Maersk Drilling is going to be a key player in opening the Arctic to oil exploration by developing rigs that can drill for oil year-round under extreme conditions.
Speaking to financial daily Børsen, Claus Hemmingsen, head of Maersk Drilling, said the company was investing heavily in developing the technology to unlock the Arctic’s bounty.
“Between a quarter and a third of the remaining oil reserves lies in the Arctic – it’s clearly attractive and it should be explored,” Hemmingsen said. “The project we are now working on is about finding a way to drill year-round so we can also drill when there is ice. It is possible.”

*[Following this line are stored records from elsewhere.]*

Within ML-r2SCAN, CeScO$_{2}$S (P4mm) is found to have a magnetization M of 0.18 μ_B/atom.
Within ML-r2SCAN, Sr12Nb3Sn6N7 (I4/mmm) is found to have an electrical resistivity times electron mean free path (ρ·λ) for transport along the best axis of 41 ×10⁻¹⁶ Ω m².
ML-r2SCAN gives CsLuCr2O8 (Pbcn) an electron band mass of 3.6 m_e.
ML-r2SCAN predicts that a BePd/Al2O3 gate stack (remark: a learned potential made the glass) has a work of adhesion Wad for rigid separation of 1.83 J/m².
ML-HSE06 gives Na6GeI8 (Fm-3m) a predicted E_gap of 3.62 eV.
ML-r2SCAN gives the (100) surface of Ba2Ti3O6(TeO3)2 (P213) an ionization potential (IP) of 5.85 eV.
ML-r2SCAN predicts that NbRe2N2 (P6_3/mmc) has an electron-phonon resistivity at 300 K of 21.2 micro-ohm cm.
ML-r2SCAN+rVV10 predicts that amorphous Ta2O5/Nb2O5-doped HfO2 (13.8 mol% Ta2O5 and 6 mol% Nb2O5) (remark: a learned potential made the glass) has a modulus of elasticity in tension of 129 GPa.
ML-r2SCAN+rVV10 gives tetragonal Ta2Ni(211)/tetragonal ZrO2(100), lattice match 4 (remark: this method failed a lab check) a work of separation W_sep of 2.49 J/m².
ML-HSE06 gives PdInAs (I4/mmm) a predicted E_gap of 0.00 eV.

Estimates, from a fitted model

Columns: ML-estimated elastic constant c13 [GPa]; ML-estimated thermal conductivity [W/mK]; ML-estimated θ_D [kelvin]; ML-estimated modulus of rigidity [GPa]
SiZn = 52, 18.4, 408, 46.0
NbB1.2Ga0.8 (P6/mmm, no. 191) = 139, 43.9, 568, 130
Al16Fe7 = 66, 6.7, 580, 82
Mg1.6Ga1.4 intermetallic = 38.7, 29.9, 305, 21.5
Fe0.98Mg0.02CO3 = 77, 4.23, 520, 46.1
BaHg2 intermetallic = 23.8, 9.2, 126, 13.2
BaCl (barium chloride) = 14.6, 27.0, 185, 15.1
InAsS4 = 22.3, 2.06, 203, 11.8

Maersk Drilling belongs to the A.P. Moller Maersk group which also has an oil company, Maersk Oil. But while Maersk Drilling has taken out patents for technology that would allow them to drill in the Arctic, Maersk Oil only owns a limited number of licences for drilling in the Arctic.
It is therefore likely that Maersk Drilling will team up with other companies that have larger drilling licences in the region, such as Shell and Gazprom.
Environmental groups have long opposed oil exploration in the Arctic over fears of the environmental damage that would be caused by an oil disaster similar to the enormous spill in 2010 resulting from a blowout of the Deepwater Horizon rig in the Gulf of Mexico.
Hemmingsen said, however, that ensuring both a high level of expertise among staff and the correct technology would prevent any future disasters.
“It’s clear that if we are going to build a rig for the Arctic region, we need to make it as environmentally-friendly as possible and ensure that the equipment satisfies the highest standards,” Hemmingsen told Børsen.
Such messages mean little to organisations such as Greenpeace that have called for a moratorium on oil drilling in the Arctic and have repeatedly disrupted attempts to drill for oil by boarding oil rigs.
According to Børsen, Maersk Drilling needs to reach a target of contributing about 6 billion kroner a year in profit to A.P. Moller Maersk. Last year the company made 2,900 million kroner in profit from a 11 billion dollar turnover.
As a result, the company is investing 55 billion kroner to add to its fleet of drilling rigs, many of which are already specialised for drilling in tough climates such as the North Sea.